Scraping

Hi,

Could you please tell me how i get the scraped results of a few websites on one page. For example when i search in 20 car classifieds websites and i want to have the results on one page but sorted in price or date? So the ads must be mixed but sorted in price. I allready have the permission to scrape!
Could someone give me some advice please?

Rudy

First, start with cURL to actually grab the page data into a variable. Then, with functions like preg_replace, preg_match, and so forth, mine the data you want from the variable. Then, I would suggest formatting that data as cleanly as you can and saving it into a database. All that happens from a script that’s run by Cronjobs every so often.

The, from your regular web site, connect to MySQL, grab the data and display it on the page. You can sort it however you like with MySQL.

What you’re asking is not a cut and dry question. There are lots of steps involved and are highly dependent on what data you’re grabbing and from where.

I know there are several other threads on SitePoint that deal with each specific issues I mentioned above - you might try searching them out.

Have you looked for any programs that will do this for you? Or would at least get you started in the right direction. I remember hearing about one a few months ago but just can’t think of the name right now. If I do remember I will post it here.

Thank you for your reply. Would be cool if you could sent that info

Thank you for the info. I will start as soon as possible. Thank you again. I will let you know about my progression.

Rudy

you could maybe edit this script to work for you:
http://r00tsecurity.org/forums/index.php/topic/9884-little-link-scraper/

First of all, check to see if those websites have some kind of rss feed for the searches or even better, an API
If they do, then it’s much easier to work with data in predictable xml or json format.
If they don’t, then you can still scrape the html page.

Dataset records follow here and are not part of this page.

Simulation summary

Crystal & Space group & Theory & Remark & Result & expt. \\
\hline
monoclinic Y6SnSe5 & C2/m & r²SCAN+rVV10 & - & closest Y–Se contact distance 2.88 angstrom; closest Y–Sn contact distance 2.95 angstrom & - \\
tetragonal BaAg6Se4 & I4/mmm & r2SCAN meta-GGA & - & closest Ag–Se contact distance 2.77 angstrom; closest Ba–Se contact distance 3.47 angstrom & - \\
orthorhombic Y7Pt2Se2 & Imm2 & r2SCAN meta-GGA & - & product of resistivity and electron mean free path along the least favourable axis 158 ×10⁻¹⁶ Ω m² & - \\
triclinic MnPS4 & P-1 & r²SCAN+rVV10 & - & mh* (DOS) 3.9 m_e; Nv at 300 K 1.9e+20 per cm³; energy offset ΔE to the next same-spin valence band 0.01 eV & - \\
tetragonal BaNiRhSb2 & I-4m2 & r2SCAN meta-GGA & - & electronic density of states at the Fermi level N(EF) 0.75 per eV per atom & - \\
hexagonal TiFeAs & P-62m & r2SCAN meta-GGA & metallic, and in good metals electrons carry most of the heat & ratio of bulk modulus to shear modulus 1.77; vl 6.16 km s⁻¹; shear-wave speed cs 3.50 km s⁻¹; average sound velocity 3.89 km s⁻¹; Debye temperature 481 K; κL,min 1.3 W/(m K) & - \\
K2NiO2 & I4/mmm & r²SCAN+U & - & atomic volume 19.7 Å³ per atom & volume 20.06 Å³/atom (diffraction) \\
orthorhombic ScPdB4 & Pbam & r2SCAN meta-GGA & - & average Bader volume per Sc atom 9.8 Å^3; average Bader volume per Pd atom 14.0 Å^3; average Bader volume per B atom 8.7 Å^3 & - \\
La2Ni4Al5 & Fmmm & r2SCAN meta-GGA & - & La-5d N(EF) per eV per La atom 0.54; La-4f N(EF) per eV per La atom 0.067; Ni-3d N(EF) per eV per Ni atom 0.42; Al-3p N(EF) per eV per Al atom 0.35 & - \\
monoclinic CuBrCl & Cm & HSE06 hybrid DFT & - & calculated band gap 2.38 eV & - \\
triclinic BaSn2VCl8 & P-1 & r²SCAN+U+rVV10 & - & magnitude of the spin contribution to the vanadium magnetic moment in the presence of SOC 2.47 μB & - \\
monoclinic Sc6SiTe3Se2 & C2/m & r2SCAN meta-GGA & - & average Bader volume per Sc atom 12.0 Å^3; average Bader volume per Si atom 31.3 Å^3; average Bader volume per Te atom 37.1 Å^3; average Bader volume per Se atom 30.3 Å^3 & - \\
monoclinic Cu3Cr(PO4)4 & Pm & r2SCAN meta-GGA & - & E_f -1.77 eV per atom & - \\
t-AlF3 & - & r2SCAN meta-GGA & - & Bader partial charge averaged over Al sites 2.66 e; Bader partial charge averaged over F sites -0.89 e & - \\
tetragonal Sr2Pd3AuSn4 & P-4m2 & r2SCAN meta-GGA & - & electronic density of states at the Fermi level N(EF) 0.43 per eV per atom & - \\
rhombohedral Ca2Mg3Rh & R-3m & r2SCAN meta-GGA & - & real part of the dielectric constant at a wavelength of 633 nm -5.4; ε″(633 nm) 15 & - \\
orthorhombic NbVMo14 & Cmmm & r2SCAN meta-GGA & - & average Bader volume per Nb atom 14.1 Å^3; average Bader volume per V atom 11.1 Å^3; average Bader volume per Mo atom 16.0 Å^3 & - \\
hexagonal Ag5Co3F12 & P-62m & HSE06 hybrid DFT & - & calculated band gap 0.00 eV & - \\
FrMnF3 & Pm-3m & HSE06 hybrid DFT & - & largest magnitude of the magnetisation integrated over one Mn-centred atomic sphere 4.34 μB & - \\
MgSi & P21/m & r2SCAN meta-GGA & - & shortest Si–Si distance 2.38 angstrom; closest Mg–Si contact distance 2.69 angstrom & - \\
orthorhombic YTi2 & Cmcm & r2SCAN meta-GGA & - & intraband plasma frequency 2.18 eV; √⟨v_F²⟩ 2.39 ×10⁵ m/s; ρλ 26.6 ×10⁻¹⁶ Ω m²; smallest principal plasma frequency 1.60 eV; Drude plasma energy (maximum over directions) 2.74 eV; resistivity–mean free path product along the best axis 17.6 ×10⁻¹⁶ Ω m² & - \\
monoclinic Tl3CeF7 & Cm & r²SCAN shifted to the HSE06 gap & - & n (λ = 589 nm, E at 17° to a) 1.86; nb(589 nm) 1.89; principal refractive index at 589 nm (axis inclined 11° to c) 1.92 & - \\
monoclinic CrPSe2S2 & C2/m & r²SCAN+rVV10 & - & electric field gradient (EFG) Vzz at chromium nuclei -2.76 ×10²¹ V/m²; Cr-site field-gradient asymmetry parameter 0.22; magnitude of the Cr quadrupole coupling constant 10.0 MHz; highest-frequency Cr NQR line 5.04 MHz; electric field gradient (EFG) Vzz at phosphorus nuclei 2.47 ×10²¹ V/m²; P-site field-gradient asymmetry parameter 0.85 & - \\
tetragonal Ti4WIr3 & I4/mmm & r2SCAN meta-GGA & metallic, and in good metals electrons carry most of the heat & electronic part of the thermal conductivity at 300 K derived from the electrical resistivity via the W–F law 22 W/(m K); ratio of bulk modulus to shear modulus 2.79; vl 5.13 km s⁻¹; shear-wave speed cs 2.53 km s⁻¹; average sound velocity 2.84 km s⁻¹; Debye temperature 342 K; κL,min 0.93 W/(m K) & - \\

The way I would do it is be treating html as DOMDocument object using php’s DOMDocument class. The problem with this approach is that you must be sure that html page is valid and the encoding is also valid, does not have to be utf8, but you must know the page encoding and it must be reliable. Some pages will have encoding declared as utf-8 but in reality it will be something else. This is the cause of many problems when parsing the document with DOMDocument class.

But still, it’s better to use DOM than pre_match, in my opinion.

So the flow of steps would be: load html in a string
use mbstring extension to guess the actual encoding, recode into latin-1 or into utf-8 if necessary.
3) run through tidy to fix the string so that it will become valid html
4) load into DOMDocument and then the last step is parsing the DOM will be easy. You can use standard DOM methods or xpath for that.

Lastly, treat the parsed html as you would normally treat user input - don’t trust it.

<snip/>

You might want to look around on those sites for authorization to use the material…as has been pointed out in threads before, screen scraping without permission (especially of sensitive/secured data) is a… grey area at best, and a copyright violation at worst…